### PASSAGE:
- - - -

In the Middle East and in Eastern Europe, the skies are burning. The tragedy of what has been happening in Ukraine over the last 20 months and in Israel and Gaza this past month is impossible to put into words. So many innocent lives have been senselessly lost, and the destruction that has been wreaked makes it difficult to imagine how people will ever be able to rebuild their lives.
It is gut-wrenching to stand by as fellow humans suffer, all the more considering how oblivious we were to the mounting threats, having dismissed a Ukraine war as implausible and seeing not even Israel and its much-vaunted intelligence apparatus in any way prepared for the dramatic situation we face today.
As our eyes are fixed on Gaza and Ukraine, as we cry for innocent Palestinians, Israelis, Ukrainians, and Russians caught in the crossfire, we forget that we are ourselves guilty of ignoring even greater existential threats that imperil humanity in its entirety. Despite the constant signals Mother Nature is sending us — as impossible average temperature records are beaten every year, and extreme weather inexorably increases in frequency and intensity — we knowingly choose to look the other way and dismiss the mounting evidence that we must indeed act urgently to bring our planet back from the brink.

- - - -

### REQUIRED ACTION:
According to the passage on war and threats to the planet, what happens to average temperature records every year?

- - - -

First-principles data

Task: estimate the DFT (PBEsol) result for TiPd2Sb (No. 123).
Answer: elastic stiffness coefficient c13 120.6 GPa, elastic stiffness coefficient c33 263.1 GPa, elastic stiffness coefficient c44 46.18 GPa, direction-averaged Drude plasma frequency 3.493 eV, ωp (basal plane) 3.173 eV and c-axis Drude plasma frequency 4.058 eV

Q: What does DFT (PBEsol) give for GaAl3Sb4 (No. 115)?
A: The elastic stiffness coefficient c13 is 39.81 GPa, the elastic stiffness coefficient c33 is 80.37 GPa, the elastic stiffness coefficient c44 is 37.25 GPa, the ν (Hill average) is 0.268, the Vickers hardness predicted by an empirical model is 4.443 GPa and the vL (polycrystal) is 4.519 km s⁻¹.

Task: estimate the DFT (PBEsol) result for Na2SrS2 (P-3m1).
Answer: elastic stiffness coefficient c13 25.71 GPa, elastic stiffness coefficient c33 60.17 GPa, elastic stiffness coefficient c44 27.09 GPa, ν (Hill average) 0.251, vL (polycrystal) 5.112 km s⁻¹ and shear sound speed (polycrystalline) 2.947 km s⁻¹

Task: estimate the DFT (PBEsol) result for Pt2CuAl (I4/mmm).
Answer: elastic stiffness coefficient c13 189.5 GPa, elastic stiffness coefficient c33 267.7 GPa, elastic stiffness coefficient c44 103.0 GPa, direction-averaged Drude plasma frequency 6.805 eV, ωp (basal plane) 5.897 eV and c-axis Drude plasma frequency 8.330 eV

Task: estimate the DFT (PBEsol) result for Y2Tl2SSe3 (No. 156).
Answer: elastic stiffness coefficient c13 30.48 GPa, elastic stiffness coefficient c33 83.00 GPa, elastic stiffness coefficient c44 25.68 GPa, ν (Hill average) 0.271, vL (polycrystal) 3.470 km s⁻¹ and shear sound speed (polycrystalline) 1.946 km s⁻¹

Task: estimate the DFT (PBEsol) result for K2Ca2PAs (No. 99).
Answer: elastic stiffness coefficient c13 18.28 GPa, elastic stiffness coefficient c33 40.40 GPa, elastic stiffness coefficient c44 6.20 GPa, ν (Hill average) 0.299, vL (polycrystal) 4.125 km s⁻¹ and shear sound speed (polycrystalline) 2.207 km s⁻¹

Task: estimate the DFT (PBEsol) result for Cs3AuI2 (No. 139).
Answer: elastic stiffness coefficient c13 2.22 GPa, elastic stiffness coefficient c33 24.61 GPa, elastic stiffness coefficient c44 2.14 GPa, ν (Hill average) 0.302, vL (polycrystal) 1.877 km s⁻¹ and shear sound speed (polycrystalline) 0.999 km s⁻¹

Q: What does DFT (PBEsol) give for CsNaLi2Te2 (No. 99)?
A: The elastic stiffness coefficient c13 is 11.14 GPa, the elastic stiffness coefficient c33 is 22.85 GPa, the elastic stiffness coefficient c44 is 2.75 GPa, the ν (Hill average) is 0.320, the vL (polycrystal) is 2.616 km s⁻¹ and the shear sound speed (polycrystalline) is 1.345 km s⁻¹.

Q: What does PBEsol+D3(BJ)-ATM give for CaCdNH (No. 186)?
A: The elastic stiffness coefficient c13 is 43.52 GPa, the elastic stiffness coefficient c33 is 89.29 GPa, the elastic stiffness coefficient c44 is 37.91 GPa, the ν (Hill average) is 0.245, the vL (polycrystal) is 5.139 km s⁻¹ and the shear sound speed (polycrystalline) is 2.985 km s⁻¹.

Task: estimate the DFT (PBEsol) result for D022 TiAl3 (I4/mmm).
Answer: elastic stiffness coefficient c13 48.95 GPa, elastic stiffness coefficient c33 227.2 GPa, elastic stiffness coefficient c44 98.11 GPa, ν (Hill average) 0.176, vL (polycrystal) 8.263 km s⁻¹ and shear sound speed (polycrystalline) 5.179 km s⁻¹
In experiments on TiAl3 (I4/mmm), the C13 is 45.5 GPa (tetragonal, single crystal), the C33 is 217.5 GPa (tetragonal, single crystal), the C44 is 92 GPa (tetragonal, single crystal) and the Poisson's ratio is 0.196 (ultrasonic pulse echo).

Task: estimate the DFT (PBEsol) result for PdAuAg (I4mm).
Answer: elastic stiffness coefficient c13 149.2 GPa, elastic stiffness coefficient c33 193.2 GPa, elastic stiffness coefficient c44 65.94 GPa, direction-averaged Drude plasma frequency 7.034 eV, ωp (basal plane) 7.232 eV and c-axis Drude plasma frequency 6.622 eV

Task: estimate the DFT (PBEsol) result for BaPb2SnTe4 (P4/mmm).
Answer: elastic stiffness coefficient c13 5.97 GPa, elastic stiffness coefficient c33 101.2 GPa, elastic stiffness coefficient c44 8.25 GPa and ν (Hill average) 0.283

Q: What does DFT (PBEsol) give for GaAlPSb (No. 160)?
A: The elastic stiffness coefficient c13 is 33.43 GPa, the elastic stiffness coefficient c33 is 133.6 GPa, the elastic stiffness coefficient c44 is 31.92 GPa, the ν (Hill average) is 0.262, the Vickers hardness predicted by an empirical model is 5.675 GPa and the vL (polycrystal) is 5.224 km s⁻¹.

Task: estimate the DFT (PBEsol) result for ScLi2Sb (No. 123).
Answer: elastic stiffness coefficient c13 16.75 GPa, elastic stiffness coefficient c33 60.70 GPa, elastic stiffness coefficient c44 38.44 GPa, direction-averaged Drude plasma frequency 2.884 eV, ωp (basal plane) 3.289 eV and c-axis Drude plasma frequency 1.822 eV

Task: estimate the DFT (PBEsol) result for Ca2PI (No. 164).
Answer: elastic stiffness coefficient c13 10.44 GPa, elastic stiffness coefficient c33 77.77 GPa, elastic stiffness coefficient c44 5.60 GPa, ν (Hill average) 0.313, vL (polycrystal) 3.982 km s⁻¹ and shear sound speed (polycrystalline) 2.078 km s⁻¹

Task: estimate the HSE06 hybrid DFT result for InAl2AsP2 (No. 156).
Answer: elastic stiffness coefficient c13 40.87 GPa, elastic stiffness coefficient c33 153.8 GPa, elastic stiffness coefficient c44 37.14 GPa, ν (Hill average) 0.269, Vickers hardness predicted by an empirical model 6.406 GPa and vL (polycrystal) 6.040 km s⁻¹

- - - -

### RESPONSE AREA:
They are beaten.